On the daily chart, the Nifty index has formed a strong bearish candle for the fifth consecutive session, indicating its struggle to sustain higher levels. This pattern suggests a cautious outlook, requiring confirmation for a sustainable upside move. The market remains highly volatile. On the downside, 23,000 serves as a key support level, and a break below this mark could trigger further selling toward 22,800. On the upside, immediate resistance is seen at 23,200, with a critical hurdle near 23,300. For a continued uptrend, the Nifty must sustain above the 23,500 mark. Given the heightened volatility, traders are advised to maintain strict stop-loss measures and avoid overnight positions to protect capital.
On the sectoral front, all sectors ended in negative territory, with Realty, Media, Auto, PSU Banks, and Energy being the major losers, declining between 2.1% and 3.07%. The broader market indices also faced significant pressure, as the Nifty Midcap 100 fell by 3.02%, while the Nifty Smallcap 100 declined by 3.45%.

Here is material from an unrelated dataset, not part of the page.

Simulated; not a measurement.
{"pair": "Xe–Ba", "atomic_numbers": [54, 56], "series": ["Short-range repulsion between Xe and another atom", "Short-range repulsion between Ba and another atom"], "about": "The energy of two neutral atoms as they're pushed together, over that of the separate atoms in the same method. It sets how an ion scatters and slows in plasma etching, sputtering and implantation. Each value is that of the lowest electronic state found with the nuclei at rest. A real collision can be too fast to stay in that state, and can eject electrons, and in a solid the neighbours change the last few eV.", "method": "All-electron calculations in PySCF, spin-unrestricted, with scalar relativity (spin-free X2C), Gaussian nuclei, density fitting and no spin–orbit coupling. The basis is Dyall's uncontracted all-electron triple-zeta one, to which we added even-tempered diffuse functions, and d and f functions in its gaps. It has no counterpoise correction. Of the functionals, r²SCAN is the main one, and only ωB97M-V has a term for dispersion.", "search": "At each distance r²SCAN searched the spins and the numbers of filled σ, π, δ and φ orbitals, in the like double-zeta basis, with real orbitals and the symmetry C2v. It moved one electron at a time, tried the neighbouring distances' configurations and orbitals, and tried opposite spins on the two atoms. The other methods ranked up to twelve of its configurations within 2 eV of its lowest, in that basis. Its own lowest few and each of theirs were then run in the triple-zeta basis, where each method gives its lowest. They all start from r²SCAN's orbitals, so they can miss a state that it puts higher or lacks, as where Hartree–Fock would part the two spins further, or slide into another of the same symmetry. For each free atom, up to eight within 2 eV were run in every method. A d-block atom was also run from every high-spin filling of its s and d orbitals, and of their hybrids. Under about 100 eV, Hartree–Fock then made a like search of its own for the pair, and gives the lower of its two results. MP2 and CCSD(T) weren't run on that search's states.", "correlated_methods": "CCSD(T) is unrestricted MP2 in the triple-zeta basis, plus the difference between CCSD(T) and MP2 in the double-zeta one, without its highest empty orbitals. For the pair it's the lowest over the configurations that are lowest in r²SCAN, ωB97M-V or MP2. A run with an amplitude over 0.6 has broken down, and isn't counted, for the pair or for an atom. CCSD(T) also needs the same Hartree–Fock determinant in both bases. So under 100 eV it isn't given where a jump in the difference between their MP2 correlation energies suggests otherwise, as at about 0.2% of points. MP2 and CCSD(T) correlate the outer 18 of the 110 electrons, and are given only at distances where a gap still lies between those and the rest. In MP2 tests of four heavy pairs that freeze shallow shells, that raised the repulsion by up to 4% at 20 to 110 eV, and by up to 16% at a few eV.", "formulas": "ZBL, Kr–C and Molière aren't calculations of this pair. They're the general screened Coulomb formulas that simulators of sputtering and implantation use, with the last two on Firsov's screening length, as in SDTrimSP's manual (Mutzke et al., report IPP 2019-02).", "numerical_checks": "A sample of 87 pairs was searched again, about twice as widely. Atoms with open d shells are the hardest to search, and there is one such atom in 38 of those pairs, and two in 13. Of the sample's 1810 distances, the second search was over 0.05 eV 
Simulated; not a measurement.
{"what": "Modifying a surface, as before an etch: added HF, on hydroxylated α-Al₂O₃(0001), with 15.3 bridging OH per nm²", "coverage": "4 HF molecules in the cell, which is 2.9 per nm², or 4/7 for each (1×1) cell of the unreconstructed face", "series": "The coverage changes, through 1, 2, 4, 6 and 8 in the cell.", "method": "Plane-wave PAW DFT in our DFT code, with a smooth cutoff centred on 570 eV, a Γ-centred 2×2 mesh, a dipole correction, and Gaussian smearing of 0.02 eV, extrapolated to zero. Slabs and gases were relaxed in r²SCAN+rVV10. RPBE, rev-vdW-DF2 and HSE06 are single points on the r²SCAN+rVV10 structures and lattice, and of those only rev-vdW-DF2 has dispersion. The cell keeps the untreated lattice, so a modified layer can be strained. Energies have no zero-point, thermal or spin–orbit terms, and none is a barrier. Each slab's energy had a search for lower electronic states, spin-polarised ones included (a lighter one in HSE06). Each gas is the lowest of a few shapes, in each functional's own lowest spin, which needn't be the measured ground state.", "starting_surface": "Al₄₉H₂₁O₈₄, over 137.0 Å². The slab was cut from the bulk crystal, with 4 Al–O₃–Al layers, of which the lowest is held. Each outer Al was replaced by three H. Its back is bare and relaxed.", "search": "Basin hopping with short anneals, on the learned potentials PET-MAD-XS and PET-MAD-S (1.6), which have no spin, tried 6,336 structures, with the added atoms on the surface, in its bonds and beneath it. From the lowest, 400 more were tried on another learned potential. The surface's own atoms could move, but none was added or lost. A structure didn't count if a molecule had come off (but for a hydride that hydrogen bonds hold), if two like added atoms had bonded, if one lay among the held atoms, or if it stood over 6 Å above the starting top. DFT calculated 20 of them and relaxed 18, with PET-MAD-S choosing the optimiser's steps. The lowest in this cell needn't be the real surface's form, nor one that it can reach.", "known_errors": "This surface's values haven't been checked against measurements. On elemental metals, r²SCAN+rVV10 overbound 14 measured adatoms by a mean 12% of their bonds (0.41 eV), and RPBE erred by 5%. Against nine measured enthalpies of reactions among main-group gases, the bare electronic energies were off by a mean 2% (0.16 eV) in r²SCAN+rVV10, 8% in RPBE, 5% in rev-vdW-DF2 and 2% in HSE06. Against four of tungsten's fluorides, which also lack spin–orbit coupling, r²SCAN+rVV10 overbound by a mean 7% (0.9 eV). Removal energies haven't been checked against measurements, and aren't etch rates. They can jump by several eV between coverages, with how well the hole heals. RPBE's removal energies can be far below the others'. In one test each on Si, TiN and HfO₂, relaxing the slabs in RPBE at its own volume raised them by 1, 5 and 19% (up to 0.65 eV), which closed under a fifth of that difference. A second search, twice as hard and from another seed, lowered the mean reaction energy by over 0.02 eV in none of 30 plain overlayers, and in 6 of 42 rebuilt layers, by up to 6% (and by 25% in one further case, on TaN). On the same structures and one k-point, VASP differed from our DFT code by a mean 1% in both 27 reaction energies (0.01 eV) and 13 removal energies (0.05 eV). A search can miss more than its repeat shows. Series from different starting surfaces reached the same atoms in 15 rebuilt layers, and in 10 of those one ended higher in r²SCAN+rVV10, by 1 to 95% of its mean reaction energy (0.02 to 0.46 eV). A rebuilt layer's shift of levels depends on the structure that its search ended in, which all the methods share. In 42 such layers a second search moved it by a mean 23% (0.23 eV) in r²SCAN+rVV10, and by up to 2 eV, with a change of sign. It moved only one of 30 plain overlayers' shifts.", "lowest_structure_in_r²SCAN+rVV10": "Back bonds broken in the cell: 8 (8 of them to the starting surface's bridging OH, NHₓ or F). Added atoms that lie beneath a neighbour, other than H on N, O or a halogen: 0. Still whole: 0 of the 4 HF. Formed, and still on the surface: 4 H₂O.", "reaction_energies_eV (negative is downhill)": [{"reaction": "HF(g) → HF(surface, split or whole)", "mean_from_the_starting_surface": {"r²SCAN+rVV10": -1.36, "RPBE": -1.08, "rev-vdW-DF2": -1.28, "HSE06": -1.2}, "methods_on_its_sign": "they agree", "mean_from_2_to_4_in_the_cell": {"r²SCAN+rVV10": -1.36, "RPBE": -1.09, "rev-vdW-DF2": -1.26, "HSE06": -1.2}}], "taking_off_an_atom": {"about": "The energy to take one atom of the surface into the gas, alone or with ligands from within 5 Å. PET-MAD-S ranked up to 12 unlike atoms that have enough within that reach, and DFT relaxed what the easiest of those left behind. That had no further search, so each value is an upper bound on its reaction's energy in this cell. A lone atom was taken from a modified site. Bonds and moves are net changes, since a like atom can drop into the hole. Only these products were tried.", "from_this_surface": [{"leaves_as": "AlF₃(g)", "its_unpaired_electrons_in_r²SCAN+rVV10": 0, "energy_eV": {"r²SCAN+rVV10": 8.17, "RPBE": 5.06, "rev-vdW-DF2": 7.01, "HSE06": 6.96}, "methods_on_the_sign": "they agree", "bonds_cut": {"Al–O": 6, "Al–F": 6}, "net_bonds_gained_by_the_rest": {"Al–O": 1}, "its_ligands": "It had none of its 3 ligands, and took 3 from other atoms.", "atoms_tried": 3, "largest_move_of_the_rest_Å": 2.24}, {"leaves_as": "H₂O(g)", "its_unpaired_electrons_in_r²SCAN+rVV10": 0, "energy_eV": {"r²SCAN+rVV10": 0.71, "RPBE": 0.27, "rev-vdW-DF2": 0.65, "HSE06": 0.5}, "methods_on_the_sign": "they agree", "its_ligands": "It had 2 of its 2 ligands already.", "atoms_tried": 12, "largest_move_of_the_rest_Å": 0.47}]}, "the_modified_layer": {"about": "All in r²SCAN+rVV10, as means over each group. For the surface's own atoms, two numbers are the values before and after the modification. Bonds are judged by distance. A back bond joins two of the starting surface's atoms, other than H and terminal groups, and counts as broken once it's 25% longer or another atom has gone into it. ICOHP (more negative for a stronger covalent bond, and not a bond energy) and the bond order ICOBI come from our DFT code's own, still provisional projection, and compare only between bonds of the same elements. Bader's charges are left out where their basins are in doubt. Löwdin's depend on the projection, and show only trends.", "added_atoms": [{"atoms": "4 F, bonded to 2 Al", "height_over_those_Å": 1.02, "Bader_charge_e": -0.91, "Löwdin_charge_e": -0.48, "F–Al": {"length_Å": 1.849, "range_Å": [1.77, 1.93], "ICOHP_eV": -4.88, "ICOBI": 0.34}}, {"atoms": "4 H, bonded to 1 O", "height_over_those_Å": -0.34, "Bader_charge_e": 0.61, "Löwdin_charge_e": 0.4, "H–O": {"length_Å": 0.977, "ICOHP_eV": -9.29, "ICOBI": 0.77}}], "lowest_and_highest_added_atom_over_the_starting_top_Å": [-0.92, 2.41], "mean_distance_to_the_nearest_like_added_atom_Å": {"H": 3.08, "F": 4.87}, "the_surface's_atoms": [{"atoms": "8 Al, bonded to 1 F of the added atoms", "rise_Å": -0.02, "Bader_charge_e": [2.6, 2.6], "change_of_Löwdin_charge_e": 0.02, "back_bonds_an_atom": {"before": 6.0, "kept": 5.0, "broken": 1.0}, "kept_back_bonds": {"to": "O", "length_Å": [1.897, 1.884], "ICOHP_eV": [-4.78, -4.91], "ICOBI": [0.398, 0.407]}}, {"atoms": "4 lifted O, bonded to 1 H of the added atoms", "rise_Å": 2.47, "Bader_charge_e": [-1.45, -1.22], "change_of_Löwdin_charge_e": 0.03, "back_bonds_an_atom": {"before": 2.0, "kept": 0.0, "broken": 2.0}}], "broken_back_bonds_in_the_cell": 8, "held_by_hydrogen_bonds_alone": {"H₂O": 4}}, "levels_eV": {"about": "The edges are the highest filled and lowest empty levels on the mesh, from the vacuum over the top face. The whole slab's are often states of its untreated back, so the upper half's take only levels with a third or more of their weight above about the starting slab's middle, and can jump by 1 eV or more as a level crosses that share. They are a thin slab's, which may be surface states, and aren't the bulk's ionisation energy or electron affinity.", "edges": {"r²SCAN+rVV10": {"before": {"whole_slab": [-5.57, -0.57], "upper_half": [-5.71, -0.57]}, "after": {"whole_slab": [-6.47, -1.01], "upper_half": [-6.52, -0.82]}}, "HSE06": {"before": {"whole_slab": [-6.32, -0.63], "upper_half": [-6.5, -0.63]}, "after": {"whole_slab": [-7.26, -1.0], "upper_half": [-7.35, -0.88]}}}, "rise_of_the_vacuum_level_over_the_held_atoms'_potential": {"r²SCAN+rVV10": 0.9, "RPBE": 0.87, "rev-vdW-DF2": 0.86, "HSE06": 0.94}}, "other_structures": {"others_that_r²SCAN+rVV10_relaxed_to_within_0.01_to_0.2_eV_a_cell": 5, "some_with_other_sites_or_bonds (which needn't be the next lowest)": [{"r²SCAN+rVV10_energy_above_this_one_eV_a_cell": 1.92, "added_atoms": "4 F bonded to 1 H; 4 H bonded to 1 F. Broken bonds of the surface's own: 0."}]}, "structure": {"about": "Relaxed in r²SCAN+rVV10, in Cartesian Å, and without its 70 deepest atoms.", "cell": [[12.576, 0.0, 0.0], [-6.288, 10.891, 0.0], [0.0, 0.0, 27.0]], "added": ["H 4.77 8.06 11.88", "H 4.96 0.09 10.54", "H 7.04 2.91 10.24", "H 6.56 5.48 10.21", "F -4.77 10.52 8.55", "F 9.59 1.17 8.55", "F 3.18 4.62 8.55", "F 8.70 5.83 8.55"], "others": ["H 6.50 3.69 11.45", "H 5.95 1.00 11.28", "O 6.83 5.74 11.12", "H 5.89 7.32 11.11", "O 5.25 8.07 11.05", "O 5.79 0.08 11.03", "H 7.76 5.96 11.02", "O 6.43 2.83 11.02", "H 6.85 0.30 9.51", "H -0.11 9.15 9.51", "H 5.28 2.91 9.51", "H 5.45 9.44 9.49", "H 4.43 7.57 9.49", "H -1.86 3.36 9.48", "H 1.76 6.30 9.47", "H 2.63 1.73 9.45", "H 11.67 1.27 9.44", "H -2.70 7.92 9.44", "H 3.04 9.87 8.74", "H -0.61 6.82 8.69", "H 0.83 3.31 8.68", "H 7.60 8.32 8.66", "H 8.49 3.65 8.65", "O 2.29 9.27 8.64", "O 5.19 9.77 8.63", "O 7.69 3.09 8.62", "O -0.47 1.52 8.62", "O 4.06 0.01 8.62", "H 5.19 5.57 8.62", "O 6.07 5.14 8.61", "O -1.35 6.20 8.61", "O -0.29 8.89 8.60", "O 0.63 4.26 8.60", "O 6.81 7.75 8.59", "O 1.57 6.61 8.58", "O 5.11 2.70 8.58", "O -2.98 8.23 8.58", "O 4.27 7.30 8.57", "O 10.48 3.56 8.57", "O 2.42 2.03 8.57", "H 4.78 0.66 8.56", "O 6.97 0.44 8.56", "Al 2.71 7.75 7.75", "Al -0.90 4.68 7.74", "Al -1.81 9.36 7.74", "Al 12.56 0.01 7.71", "Al 8.06 1.56 7.71", "Al 3.59 3.12 7.70", "Al 7.19 6.25 7.68", "Al 0.92 9.83 7.43", "Al 6.29 3.64 7.41", "Al 5.41 8.30 7.40", "Al 2.69 0.54 7.38", "Al 1.77 5.18 7.38", "Al -2.67 6.75 7.37", "Al 10.78 2.08 7.36", "O -3.20 9.82 6.48", "O 1.31 8.24 6.48", "O 1.09 0.97 6.48", "O 7.47 4.78 6.48", "O 8.36 0.11 6.47", "O -0.68 10.29 6.47", "O -2.30 5.14 6.47", "O 11.18 0.47 6.47", "O 3.82 8.73 6.47", "O 4.70 4.08 6.47", "O 2.97 6.32 6.47", "O 2.21 3.59 6.46", "O 9.19 2.51 6.46", "O 6.57 9.46 6.46", "O -1.52 7.91 6.46", "O 6.70 2.05 6.46", "O -0.63 3.22 6.46", "O 3.87 1.68 6.46", "O 0.20 5.63 6.46", "O 8.32 7.18 6.45", "O 5.81 6.71 6.44", "Al 3.58 10.36 5.62", "Al 5.40 1.03 5.62", "Al 0.01 7.27 5.62", "Al 4.49 5.71 5.61", "Al -4.49 8.82 5.61", "Al 0.89 2.60 5.61", "Al 8.98 4.15 5.61"]}, "run_times": ["r²SCAN+rVV10 relaxation of the starting surface in our DFT code, with other functionals' single points (154 atoms): 401 s on 16 vCPUs (AMD EPYC).", "r²SCAN+rVV10 relaxations of a gas in our DFT code, with other functionals' single points, 3 runs (2 to 4 atoms): 85 to 1,851 s each on 8 vCPUs (AMD EPYC).", "relaxations with the treatment undone, on the learned potential PET-MAD-S (1.6): 28 s on 16 vCPUs (AMD EPYC).", "HSE06 single points in our DFT code, from r²SCAN+rVV10's states, 2 runs (154 to 162 atoms): 37 to 96 s each on one H100.", "basin hopping on the learned potentials PET-MAD-XS and PET-MAD-S (1.6), 2 runs (162 atoms): 4,817 to 5,439 s each on 16 vCPUs (AMD EPYC).", "random changes to structures, with no calculation, 2 runs: 10 to 11 s each on 4 vCPUs (Intel Xeon).", "relaxations with a learned potential, and not DFT, 2 runs (162 atoms): 39 to 54 s each on one shared H100.", "r²SCAN+rVV10 relaxations of a coverage's candidates in our DFT code, with other functionals' single points (162 atoms): 4,729 s on 16 vCPUs (Intel Xeon).", "r²SCAN+rVV10 relaxations of the surfaces that products leave behind, in our DFT code, with other functionals' single points (159 atoms): 3,539 s on 16 vCPUs (Intel Xeon)."]}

The India VIX rose 2.94% to 14.8700, reflecting heightened market volatility and increased uncertainty among traders, which could influence short-term price movements in equities and derivatives. Open Interest (OI) data shows the highest OI on the call side at the 23,200 and 23,300 strike prices, highlighting strong resistance levels. On the put side, OI is concentrated at the 23,000 strike price, marking it as a key support level.